Ethiopian refugee arrivals reach 36,000: Sudan
SUDAN: The number of Ethiopians to have fled to Sudan from the deadly Tigray conflict has reached 36,000, Sudan’s refugee commission said on Wednesday, as fighting rages across the border.
“The total number of refugees to have arrived in Sudan has reached 36,000,” commission head Abdulla Soliman said, adding a new camp would be built at Um Tinetba in Sudan’s Gedaref state to cope with the influx.
Soliman said teams of humanitarian workers had been dispatched to Gedaref to establish the new refugee camp.
He also said the commission was holding talks with Sudan’s eastern states, such as Kassala, to seek plots of land on which to set up more camps.
“If the situation keeps geting worse, then we will have to open camps in Gezira and Sennar states,” the commission chief added.
Both sides in Ethiopia’s raging internal conflict claimed military successes on Wednesday, creating a muddied picture of fighting even as the government promised it would soon be over.
A communications blackout in Tigray, where Prime Minister Abiy Ahmed ordered military operations on Nov.4, has made it hard to get a clear view of hostilities now entering their third week.
“We’re inflicting heavy defeats on all fronts against the forces that came to atack us,” Tigrayan leader Debretsion Gebremichael said in a statement, referring to federal forces.

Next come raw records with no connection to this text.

Computed values

Within PBEsol on HSE06 geometries, a scandium interstitial defect in c-Si (charge +2, spin 1/2, about C3v symmetry, nucleus: Si with 4 Si at 2.36 Å, 4.53 Å from the atom with the most spin, mean of 3 alike) is found to have a Voronoi spin population of the atom of 0.006 electrons.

DFT results

GGA-PBEsol predicts that CsPCl6 in #216 has an isotropic shear modulus μ (Hill approximation) of 1.95 GPa, a VRH-averaged elastic modulus E of 5.24 GPa, a second-order elastic constant C11 of 6.95 GPa, a second-order elastic constant C12 of 4.75 GPa and a second-order elastic constant C44 of 2.87 GPa.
Simulation summary

With PBEsol with ACBN0's U's, we obtain for NiMn3O8·4H2O in P-1 a bandgap calculated with ACBN0 of 1.62 eV.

Computed values

C15 W$_2$Hf, [111] axis strained uniaxially by -1%
functional: DFT (PBE)
density of electronic states g(E) within roughly 0.2 eV on either side of the Fermi level: 0.433 states/eV per atom
strain energy: 1.557 meV per atom
σ$_{uniaxial}$ (tensile > 0): -2.715 GPa

AlB2-type NbB2 [P6/mmm]
functional: DFT (r2SCAN)
density of electronic states g(E) within roughly 0.2 eV on either side of the Fermi level: 0.327 states/eV per atom
average Fermi velocity: 8.532 10⁵ m/s
modulus of rigidity (Hill average): 212.2 GPa
Hill-averaged Young's modulus: 513.8 GPa
C11: 610.4 GPa
C12: 120.3 GPa
experiment: Young's modulus = 630 GPa

fcc aluminum
functional: RPBE
density of electronic states g(E) within roughly 0.2 eV on either side of the Fermi level: 0.382 states/eV per atom
average Fermi velocity: 14.81 10⁵ m/s

AuTa [P4/mmm], on the lattice of AuCu
functional: DFT (PBE)
density of electronic states g(E) within roughly 0.2 eV on either side of the Fermi level: 0.628 states/eV per atom
average Fermi velocity: 6.442 10⁵ m/s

Calculated properties

According to BEEF-vdW, HfPt₂Se₃Te₃ in No. 156 has a volume of 26.5 Å³ per atom.

At the PET-OMAD-S (machine-learned potential) level, Mg₃PbSe₄ in No. 121 shows a volume of 29.0 Å³ per atom.

At the MACE-MPA-0 (machine-learned potential) level, TiAl in No. 63 shows a volume of 16.2 Å³ per atom.

According to MS1, BaAl in No. 63 (remark: doubtful: it relaxed to a cell whose proportions differ from the given one's by over 8%) has a volume of 38.7 Å³ per atom.

According to hybrid DFT (HSE06), SrPtSn₂Si in No. 107 has a volume of 23.3 Å³ per atom.

In the lab, unstrained KTaO3 (Pm-3m) shows a volume of 12.69 Å³/atom (298 K, diffraction). At the SevenNet-l3i5 (machine-learned potential) level, KTaO₃ in No. 221 (-2.4% [001] uniaxial strain) shows a volume of 12.9 Å³ per atom.

At the r2SCAN+rVV10 level, VSiO₂ in No. 166 shows a volume of 9.6 Å³ per atom.

According to DFT-PBEsol, CdHg₂Zn₂Se₅ in No. 119 (-2% biaxial strain parallel to (001)) has a volume of 25.6 Å³ per atom.

As measured, unstrained AuCu (P4/mmm) has a volume of 14.39 Å³/atom (diffraction). At the EAM (force field) level, L10 AuCu in No. 123 (+2% [110] uniaxial strain) (remark: doubtful: it relaxed to a cell whose proportions differ from the given one's by over 8%) shows a volume of 14.4 Å³ per atom.

According to r2SCAN-L, Cs₂NaAsCl₆ in No. 225 has a volume of 28.5 Å³ per atom.

At the hybrid DFT (HSE06) level, SrCuZn₂Sn in No. 44 shows a volume of 21.6 Å³ per atom.

In experiments on unstrained InTaO4 (P2/c), the volume is 11.98 Å³/atom (diffraction). According to hybrid DFT (HSE06), wolframite InTaO₄ (-0.5% biaxial strain parallel to (001)) has a volume of 12.0 Å³ per atom.

According to N12, Mg2Cd4TeSSe4 in C2/m (-0.75% biaxial strain in the (001) plane) has a volume of 21.9 Å³ per atom.

At the r2SCAN+SOC level, Mo₃Rh₅ in No. 38 shows a volume of 14.2 Å³ per atom.

At the DFT (r2SCAN) level, PtCoO₂ in No. 166 (+2.4% biaxial strain parallel to (0001)) shows a volume of 10.6 Å³ per atom.

According to DFT (r2SCAN), CeAu2Cd in Fm-3m has a volume of 22.1 Å³ per atom.

According to DFT-PBEsol, ordered TaMo₀.₅W₁.₅ in No. 65 has a volume of 16.2 Å³ per atom.

At the TM level, InNiBi in F-43m shows a volume of 21.1 Å³ per atom.

According to OFR2, ordered Sn₀.₅Si₀.₅O₂ in No. 65 (+1% biaxial strain parallel to (010)) has a volume of 10.1 Å³ per atom.

At the r2SCAN+D3(BJ) level, GeIBr₂ in No. 12 (at a pressure of 8 GPa) shows a volume of 27.0 Å³ per atom.

According to AM05, Zr₂ZnN in No. 194 has a volume of 15.9 Å³ per atom.

According to DFT-PBEsol, Cd₃Mg₂STe₄ in No. 160 has a volume of 31.7 Å³ per atom.

According to TM, CuRh₂Pt in No. 119 has a volume of 13.5 Å³ per atom.

According to rVV10, TiW₂O₈ in No. 12 has a volume of 14.0 Å³ per atom.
Simulation summary

SrRh<sub>2</sub>SiGe (space group Cm) by SCAN (remark: doubtful: it includes the strain energy of another functional's geometry) → ΔH<sub>f</sub> -0.96 eV/atom
NbIr<sub>2</sub>Fe (space group Cmcm) by MACE-MPA-0 (machine-learned potential) (remark: without LO-TO splitting) → top zone-centre optical mode 215 cm^-1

Simulation summary

Compound; Case; Method; Remark; Br 3d5/2 binding energy (referenced to the vacuum level of the adsorbate-free surface, calibrated to one measured line) [eV]
amorphous Al2O3 with 7.2 OH groups/nm²; Br atom (bonded to Al of the surface) of reacted SiBr4 (split into Br3HOSi (with OH from the slab, with no bond to the surface) and Br (on Al)), surface coverage 0.90 nm⁻²; r2SCAN ΔSCF on r2SCAN+rVV10 geometries; "its lab check passed, but had no case like this; one small patch, and a learned potential made the glass; the surface is metastable, as it has a lower form; other products may be lower"; 73.91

“I call upon all the Tigrayan people to go out en masse to drive out the invaders,” he added.
But army chief Berhanu Jula said his forces were “winning on all fronts” and the Tigray People’s Liberation Front (TPLF) was “in a state of desperation.”
“The TPLF’S plan to drag Ethiopia into civil war and tear it apart has failed. It is currently in a desperate mode as it is surrounded,” Berhanu said.
The federal police late Wednesday announced arrest warrants for 76 army officers, some retired, accused of conspiring with the TPLF and “commiting treason.”